Tackling the ins and outs of international tech solution teamwork with Alan
Leading a global team of Dropboxers who are all working within our Virtual First model requires intentionality. How do you continue to build meaningful connections, support career growth, and drive business results, all while keeping your own workday under control? International Head of Technical Solutions Alan Brennan gave us an inside peek at his secrets to success.
What was the transition moving from regional to global like? What had to shift in your role?
I initially joined to lead the EMEA tech solutions team in mid 2019, and my role expanded to cover what is now referred to as the International region in 2020. I had managed a global presales team in my previous company and was lucky enough to travel to most regions, but I didn’t have as much exposure to the Japan region, which is a key market for us. The big adjustment has been thinking strategically around implementing scaled programs that will resonate in different markets. I’ve had to pay more attention to balancing the cost of customer acquisition and demands on our team while optimising for increased customer lifetime value.
How do you manage time zones and Core Collaboration Hours (CCH) in your role?
I won’t lie, this can be tricky on both fronts. I lead the Tech Solutions International team from Dublin, so with folks in Japan and Sydney, the time difference often means early starts. Throw in a feisty threenager and a wife who is also in a global tech role, and the mornings can be pretty chaotic. So on Sunday evenings, we sit together to coordinate calendars and plan drop-offs and pick-ups for the week ahead.
What I love about Dropbox is the flexibility and support the company provides to be present with family. But of course, like with any customer-facing role, CCH means you are at the behest of a customer’s schedule. So while I deliberately add CCH hours to calendar for head down focused work, there is an acknowledgment of the need to flex as needed.
What are some practical ways you stay connected to your direct reports and ensure impact in their role, setting them up for success and career growth?
For myself, I need that personal touch to stay connected. When it has been safe to do so, we get out and gather as a team (team hikes, golf, dinners, etc). That has helped forge closer connections, especially with a new team in its forming stage.

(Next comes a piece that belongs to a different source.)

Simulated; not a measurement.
{"formula": "Sr2Pt4Sn3Si", "space_group": "P-4m2", "property": "optical response and colour of a metal", "method": {"name": "r²SCAN", "program": "dft", "known_error": "In our tests on 21 metals, its reflectance near 633 nm missed the measured one by 4 percentage points in the median, but by 19 to 28 in copper, TiN and AuAl₂, and in an earlier test by 38 in VN."}, "notes": ["The spectrum is that of independent particles, without local fields or spin–orbit coupling. The free electrons' damping isn't calculated, but taken as 0.1 eV. The transitions between bands are smeared by 0.1 eV, and their lifetimes, which would smooth peaks and dips, are left out.", "A reflectance is a flat surface's at normal incidence, and the colour is that of its mirror reflection in daylight. They and ε are means over polarisations. The film is free-standing and has that mean ε, and the sunlight is AM1.5G. The sphere is far smaller than the wavelength, and a value for a range is a mean over photon energy.", "The lowest plasmon is taken as the first energy at which ε₁ rises through zero with an ε₂ under 2, or under 5 if that zero is sharp. The strongest peak of energy loss can lie far higher. Over 8 eV ε₁ often grazes zero, so the plasmon can be many eV wide, and another zero could have counted. Its energy hasn't been tested against measurement."], "values": {"unscreened_plasma_energy_of_free_electrons_eV": 4.75, "least_unscreened_plasma_energy_over_polarisations_eV": 2.86, "polarisation_of_plasmon_and_onset": "across c", "lowest_plasmon_eV": 12.22, "interband_onset_eV": null, "reflectance_percent": {"450 nm": 47, "550 nm": 63, "633 nm": 66, "650 nm": 66}, "permittivity_at_633_nm": {"ε1": -10, "ε2": 13}, "interband_ε2": {"0.5 eV": 49, "0.75 eV": 55, "1 eV": 42, "1.25 eV": 25, "1.5 eV": 19, "2 eV": 12, "3 eV": 6.0, "5 eV": 6.4}, "plasmonic_quality_−ε1/ε2_at_633_nm": 0.76, "colour_CIELAB": {"L*": 83, "a*": -2, "b*": 14, "C*": 14}, "sunlight_absorbed_by_an_opaque_piece_percent": 35, "daylight_through_a_10_nm_film_percent": 38, "width_of_hyperbolic_range_eV": 0.0, "absorption_of_a_small_sphere_in_water_um2_per_um3": {"400 to 700 nm": 31, "700 to 1350 nm": 5.1}, "mean_interband_ε2_from_800_to_2500_nm": 38}, "structure": {"cell": {"a": 4.585, "c": 10.513}, "sites": [["Sr", "2g", 0, 0.5, 0.2534], ["Pt", "1a", 0, 0, 0], ["Pt", "1b", 0.5, 0.5, 0], ["Pt", "2g", 0, 0.5, 0.6149], ["Sn", "1c", 0.5, 0.5, 0.5], ["Sn", "2g", 0, 0.5, 0.8702], ["Si", "1d", 0, 0, 0.5]], "relaxed_in": "r²SCAN", "starting_structure": "a calculated one from the Alexandria database"}, "ground_state": {"method": "r²SCAN", "program": "dft", "energy_above_hull_meV_per_atom": 71, "magnetic_order": "none"}, "notes_on_the_results": {"notes": ["The free electrons' plasma energy is 4.75 eV (5.5 across c and 2.9 along c). The plasmon is given for light polarised across c, where the crystal conducts best. That polarisation's ε₁ first rises through zero at 3.89 eV, but with an ε₂ of 5.1 that is too damped to count as a plasmon. The lowest zero that is sharp, or has little loss, is the plasmon at 12.22 eV.", "Up to 8 eV, the mean ε₂ of the transitions between bands has a local peak of 7.2 at 5.8 eV. For light polarised across c, the ε₂ of the transitions between bands is already over 1 at 0.3 eV, the lowest energy that is looked at, so no onset is given. A clear window, in which it stays under 1 just above the plasmon, is looked for only where the plasmon lies under 5 eV.", "At 633 nm, depending on the polarisation, it reflects 63% across c and 71% along c, a contrast of 8 points.", "The absorption of a small sphere of it in water has no strong, clear peak between 0.5 and 5 eV. The sphere's plasmon needs ε₁ near −3.5 and a small ε₂.", "From 3.06 eV to 3.89 eV, ε₁ is negative for one polarisation and positive for another, and that is the widest of several such stretches. But to count as hyperbolic it has to be larger in size than ε₂ in both, and no such range is 0.05 eV wide. Within that stretch it comes nearest at 3.21 eV, where ε is −1.8 + 5.9i across c and 1.2 + 3.9i along c."]}, "run_times": {"this_property": ["r²SCAN single point with independent-particle optics (10 atoms, 256 k-points, 128-point k-mesh for the optics, 166 bands, k·p interpolation between the k-points): 2.2 min on 4 vCPUs (AMD EPYC)."]}}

Following that and to help demonstrate impact, we use OKRs (Objectives and Key Results). At the start of each year as a team, we define the key pillars (objectives) we want to get behind. The KRs and tactics are reviewed and adjusted quarterly, but the overarching objectives remain constant. Then each team member defines their own OKRs encompassing career goals and focus areas laddering up to org and company wide objectives. Our aim is to help team members stay focused but also see the impact they are having upstream by connecting their day-day to the bigger picture.
How does Dropbox invest in your leadership growth?
A couple of years ago I was fortunate to participate in an external course on personal development, leadership, and executive coaching. This was a significant self investment through which I was really pushed out of my comfort zone but gleaned a lot of confidence, as well as tools and techniques to help with leading a team.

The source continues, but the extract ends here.